I moved to DC this past May with no network, no fall internship offer, and very little knowledge of the employment landscape of the DMV area. I knew that I would need industry connections and a better understanding of the opportunities available to successfully navigate recruiting this fall and spring, and so I spent the bulk of my free time over the summer reaching out to anyone even remotely connected to me, requesting informational interviews. A few hundred cold emails, InMails, and connection requests later I stand one week away from starting an internship at the U.S. Treasury, confident in my understanding of the employment landscape and connected to a substantial number of working professionals across the various federal agencies and private companies I’m exploring recruiting opportunities with for the coming year.
Between May and August, I reached out to more than 300 alumni and second-degree connections, and met personally with more than 80 individuals who work for firms in the DMV area that interest me. The process helped me build a network of working professionals across the various financial services firms and agencies in DC, and allowed me to build valuable networking skills that will undoubtedly benefit me for years to come.
The informational interview process in a nutshell:
- Define your firms of interest
Hash out a list of all firms that interest you, even those you aren’t familiar with. Have an open mind and cast a wide net at this stage – you want to have lots of options when searching for connections.
- Search for connections
LinkedIn is a powerful tool for networking, and using some of the more advanced search options you can identify alumni, former colleagues, and second degree connections who work for your firms of interest.

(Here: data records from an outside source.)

Y on Sc's site in YScO3 in Ibca (site 8c at 0.46 0 0.25) was studied in DD-RSH-CAM, where its (0/-) charge transition level above the VBM equals 6.27 eV and its (0/-) charge transition level below the CBM equals 0.68 eV. The point defect Si_Al in Ru3Al2Si3 in P-1 (lattice site 2i, frac. coords [0.42, 0.67, 0.06]) was studied in DD-RSH-CAM (remark: further charges may be stable), where its (+/0) charge transition level above the VBM equals 0.42 eV and its (+/0) charge transition level below the CBM equals 0.00 eV. Within r2SCAN+rVV10, the (102) facet of ordered Mg0.25Cd0.25Zn0.5Te in I-42m (outermost layer MgCdZn2Te4, subsurface MgCdZn2Te4, from the bulk band edges) is found to have an ionization potential (IP) of 5.59 eV. Within r²SCAN, a substitutionally disordered alloy of Cu2Cd0.5Mn0.5SnS4 in I-42m is found to have a volume of 20.7 Å3/atom. Within r²SCAN, the (40-1) facet of NiCr2Se4 in C2/m (outermost layer a half-occupied layer of Ni, subsurface Se) is found to have a local magnetic moment of the topmost Ni atoms of 0.96 μB and a local magnetic moment of the topmost Cr atoms of 2.71 μB. Within r2SCAN with HSE06 band edges, Si on P's site in BaAu2P4 in Fddd (in the growth that favours it most) is found to have an E_form at the VBM (q = +1) of 1.33 eV, an E_form at the VBM (q = 0) of 1.17 eV and an E_form at the VBM (q = -1) of 1.44 eV. Within HSE, the point defect F_Se in wurtz-kesterite Li2ZnSnSe4 (site at 0.38 0.33 0.25, multiplicity 2, Wyckoff letter a) is found to have a (+/-) charge transition level above the VBM of 1.47 eV and a (+/-) charge transition level below the CBM of 1.10 eV. Y4Al2O9 in P21/c was studied in r²SCAN, where its nearest-neighbour Al–O distance equals 1.73 Å and its nearest-neighbour Y–O distance equals 2.21 Å.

DFT results

Task: estimate the optB88-vdW result for Zr2PbSrO6 in P4/mmm, No. 123 (remark: doubtful).
Answer: electron effective mass 0.85 m_e

Q: What does GGA-PBE give for TaBiBa2O6 in Pmm2, No. 25 (uniaxially strained by +2% along [001])?
A: The electron effective mass is 1.17 m_e.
CaIn2O4 (I4/mmm) by rev-vdW-DF2 (remark: doubtful: the cell is unstable against strain in DFT) -> C11 231.3 GPa, C12 39.08 GPa, C13 82.14 GPa, C33 323.4 GPa, C44 -9.37 GPa
monoclinic MnAu₃Cu (C2/c, monoclinic) by SevenNet-0 (machine-learned potential) (remark: doubtful: it relaxed to a cell whose proportions differ from the given one's by over 8%) -> E_form -0.06 eV per atom
Nb2SnVS8 (Pmm2) by HSE06+D3(BJ) (remark: doubtful: the cells may be in different spin or electronic states, so their differences needn't come from the stated change) -> net magnetization 0.09 Bohr magnetons per atom
tetragonal NiPd₂Fe (P4/mmm, tetragonal), ε_biax = -1% in the (001) plane by PBEsol -> net magnetization 1.13 Bohr magnetons per atom
monoclinic tricalcium divanadate (C2/m, monoclinic), under uniaxial strain of -1.5% in the [010] direction by GW (G₀W₀@r2SCAN) -> theoretical band-gap energy 5.82 eV [experiment: unstrained Ca3V2O8 (R3c): optical gap 3.5 eV (fundamental absorption boundary, optical absorption)]
β-NiMn by LDA -> net magnetization 2.05 Bohr magnetons per atom
tetragonal La₄Cu₄O₄SSe₃ (P4mm, tetragonal), under uniaxial strain of +0.8% in the [110] direction by r2SCAN -> theoretical band-gap energy 1.87 eV
monoclinic Ni₃Ag₂Al (C2/m, monoclinic) by HSE06 (remark: doubtful: it includes the strain energy of another functional's geometry) -> E_form 0.01 eV per atom
cubic Ba₂WInO₆ (Fm-3m, cubic) by r2SCAN -> B_0 162 GPa
tetragonal Rh₄AuMg₃ (I4₁/amd, tetragonal) by r2SCAN+rVV10 -> theoretical band-gap energy 0.00 eV
orthorhombic Cd₃STe₂ (Imm2, orthorhombic), ε_biax = -2% in the (001) plane by LDA (remark: doubtful) -> hole effective mass (harmonic mean over directions) 0.125 m_e
InGa3BP5 (R3m), -2.25% biaxial strain in the (11-20) plane by MACE-MPA-0 (machine-learned potential) -> cell volume per atom 19.6 Å^3/atom
hexagonal CsPuCO₅ (P6₃/mmc, hexagonal) by PBEsol -> net magnetization 0.38 Bohr magnetons per atom
rhombohedral IrYF₆ (R-3, rhombohedral) by LC-ωPBE -> theoretical lowest direct band-gap energy E_dir 10.62 eV
orthorhombic Sr₂Cu₂O₅ (Pbam, orthorhombic), [001] axis strained by -3%, remaining dimensions unchanged by HSE06 -> E(ε) − E(0) 9.988 meV atom⁻¹, σ_uniaxial (tensile > 0) -9.034 GPa
Ag9InSn2 (P-6m2) by AM05 -> E_form 0.07 eV per atom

Simulation summary

## TiTaSi2 (Immm), Al-for-Si substitution, 1 in every 16, with +1% equibiaxial strain parallel to (010) in the ordered crystal's frame
PBEsol results
remark: doubtful: it includes the strain energy of another functional's geometry
substitution energy: 0.37 eV

## GaP, Sb-for-P substitution, substitution level 1/27
PET-OMat-S (machine-learned potential) results
substitution energy: 1.11 eV

## TiTaSi4 (C2), As substituting for Si (site 1 of 4), 1 in 20
PBEsol results
substitution energy: 1.06 eV

## ordered NaReAs0.5P0.5 (P4mm), S-for-P substitution, +3% biaxial strain in the (001) plane, 1/4 doping
PBE results
substitution energy: 0.36 eV

## MoAl5 (P-1), Ge substituting for Al (next to 9 Al and 3 Mo), 1 in 30
LDA results
remark: doubtful: it includes the strain energy of another functional's geometry
substitution energy: 0.83 eV

## ordered W0.5Mo0.5GeSi (Cmmm), Sb-for-Ge substitution, substitution level 1/12
SevenNet-0 (machine-learned potential) results
substitution energy: 1.09 eV

## TaWSe4 (P-6m2), P-for-Se substitution (next to 3 Ta), substitution level 1/16
rev-vdW-DF2 results
substitution energy: 1.29 eV

## ordered Ge1.5Si1.5N4 (C2), Al-for-Si substitution (site 2 of 2), substitution level 1/6
WC results
remark: doubtful: it includes the strain energy of another functional's geometry
substitution energy: 0.75 eV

BaGa2O4 in P6322
functional: SevenNet-0+D3(BJ) (machine-learned potential)
ω_max(Γ) of the simulation cell: 836.6 1/cm

Al₈RhIr₂ in Immm, no. 71, (001) face, 11.4 Å slab
functional: hybrid DFT (HSE06)
work function: 4.7 eV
According to r2SCAN meta-GGA, the bcc Ta(110)/fcc Cu(111) interface (the lowest in energy of 3 small samples, listed from the bottom up, matched at 10:14 surface cells, strained by up to 1.6%, each crystal's close-packed rows turned from the last one's by 9°, with about 50% of the atoms exchanged at random between the two interfacial planes) (remark: the mixing is imposed, and needn't be stable) has a d_min(Ta–Cu) across the lower Ta/upper Cu interface of 2.43 Å.
At the r2SCAN meta-GGA level, Ta at the [11̄0]-tilt Σ11 (113) symmetric grain boundary in fcc Cu (substituting for Cu, 1.18 solute atoms per nm²) shows a shortest tantalum-copper distance of 2.59 Å, a Q_Bader of solute Ta of 1.20 e and a Δδ_n (normal expansion, relative to clean GB) of 0.08 Å.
| Formula | Space group | Case | Method | Remark | Energy of defect formation with the Fermi level at the gap centre [eV] | Most stable charge state with the Fermi level at midgap [e] |
|---|---|---|---|---|---|---|
| Si2ON2 | Cmc21 | Mg on Si's site, with the pure elements as reservoirs | rev-vdW-DF2 with HSE06 band edges | an unsure finite-size correction; not checked against measurements | 2.15 | -2 |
Task: estimate the r²SCAN result for Ba<sub>2</sub>Ga<sub>3</sub>Si<sub>3</sub>In<sub>2</sub> (C2, monoclinic) (remark: doubtful: it includes the strain energy of another functional's geometry).
Answer: energy relative to the composition-weighted average of BaGa<sub>3</sub>In and BaSi<sub>3</sub>In in their I4mm forms 20.01 meV per atom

First-principles data

intermetallic AgSn (space group P4/mmm) by PBEsol -> mean atomic volume 20.8 A^3/atom
LuTaO4 (lutetium tantalate) (space group P-4m2) by LDA -> mean atomic volume 10.7 A^3/atom [lab value: LuTaO4 (P2/c): volume = 11.92 Å³/atom (diffraction)]
alpha-germanium telluride (space group R3m), +1.5% strain applied along the [11-20] axis by PBEsol -> mean atomic volume 26.3 A^3/atom [lab value: unstrained GeTe (Fm-3m): volume = 27.27 Å³/atom (diffraction)]
ordered Ga0.5Al0.5N (space group R3m) by PBE -> mean atomic volume 11.3 A^3/atom
HfSSe (space group P3m1), biaxially strained by +2% in the (0001) plane by PBE+D3(BJ) -> mean atomic volume 23.6 A^3/atom
Co3Pd (space group C2/m), +0.75% biaxial strain in the (001) plane by MACE-MPA-0 (machine-learned potential) -> mean atomic volume 12.3 A^3/atom
ordered Sn0.875Si0.125 (space group P3m1), biaxially strained by +0.75% in the (0001) plane by r²SCAN -> mean atomic volume 33.7 A^3/atom
Al3InP4 (space group Amm2), +1.5% uniaxial strain along [100] by PET-OMat-S (machine-learned potential) -> mean atomic volume 22.3 A^3/atom
HfZr3S8 (space group C2/m) by PBEsol -> mean atomic volume 18.4 A^3/atom
Zr2CSn MAX phase, +1.6% strain applied along the [11-20] axis by PBE -> mean atomic volume 18.3 A^3/atom
TaNbCN (space group Pmm2) by r²SCAN -> mean atomic volume 11.1 A^3/atom
AgCrS2 (silver chromium disulfide) (space group R3m) by PBE -> mean atomic volume 18.4 A^3/atom [lab value: volume = 17.93 Å³/atom (4 K, diffraction)]
Fe (space group I4/mmm) by EAM (force field) (remark: doubtful) -> mean atomic volume 12.2 A^3/atom [lab value: Fe (Im-3m): volume = 11.73 Å³/atom (diffraction)]
Ga4P (gallium phosphide) (space group P-43m) by LDA -> mean atomic volume 19.4 A^3/atom
Sn2SiC (space group Cm) by PET-OMAD-S (machine-learned potential) -> mean atomic volume 21.4 A^3/atom
Sc3InGa2N6 (space group C2/c) by PET-OMAD-S (machine-learned potential) -> mean atomic volume 10.8 A^3/atom
KCdI3 (potassium cadmium iodide) (space group Pm-3m), pressurized to 2 GPa by PBEsol -> mean atomic volume 37.5 A^3/atom
YScTa2O8 (yttrium scandium tantalum oxide) (space group P2), -0.8% strain applied along the [010] axis by MACE-MPA-0 (machine-learned potential) -> mean atomic volume 12.5 A^3/atom
ordered Ba0.5Ca0.5SnO3 (space group Fm-3m) by PBEsol -> mean atomic volume 13.6 A^3/atom
CdS (cadmium sulfide) (space group P6_3mc), biaxially strained by +0.5% in the (10-10) plane by PBE -> mean atomic volume 26.2 A^3/atom [lab value: unstrained CdS (F-43m): volume = 24.81 Å³/atom (diffraction)]
Ti2O3 (titanium(III) oxide) (space group R-3m), pressurized to 3 GPa by PBE -> mean atomic volume 20.1 A^3/atom [lab value: Ti2O3 (R-3c) at ambient pressure: volume = 10.53 Å³/atom (diffraction)]
GaSc2H9 (gallium scandium hydride) (space group P-3m1) by PBE -> mean atomic volume 13.2 A^3/atom
ZrVCN (space group P4/mmm) by MACE-MPA-0 (machine-learned potential) -> mean atomic volume 10.8 A^3/atom
t-hafnium oxide, biaxially strained by +1% in the (110) plane by PBEsol -> mean atomic volume 11.0 A^3/atom [lab value: unstrained HfO2 (P21/c): volume = 11.53 Å³/atom (diffraction)]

Identify as many potential connections as possible – remember that many of your inquiries will never be opened or answered, so more is better here.
- Reach out
At this point in the process, I started a spreadsheet to keep track of who I had reached out to, how I did so, and whether they responded. In many cases, you’ll be reaching out using LinkedIn’s InMail (this requires a LinkedIn Premium account, which is well worth the cost for those who need to network heavily for a period of time), though you can sometimes find an individual’s email address or other point of contact published online. Your message should be brief, and should state in short why you’re reaching out and how you are connected (we went to the same school, we used to work for the same company, we contribute to the same organizations). Offering to meet briefly over coffee is a good starting point for most connections, and you can also let people know that you’re looking to hear about their experience with “X Company,” and not simply hunting for an internal referral.
Set up meetings with those who respond to your inquiry. Always offer to meet wherever is most convenient for your contact – remember, these people are taking time out of their schedules to meet with you, so make the process easy for them. Have a few questions on hand to keep the conversation moving, and be sure to present yourself well. Never directly ask for an internal referral during an informational interview, even if that is ultimately your motivation for reaching out (this wasn’t the case for me, as I was simply building my network). Often, though, if whoever you are meeting with is impressed, they will offer to refer you internally should you ever need it down the road. Always try to pick up the tab for those who agree to meet with you as a “thank you” for taking the time to talk about their experience and career path.
You should always send an email thanking your connection for meeting with you – do this within a few days after your meeting and keep the message brief.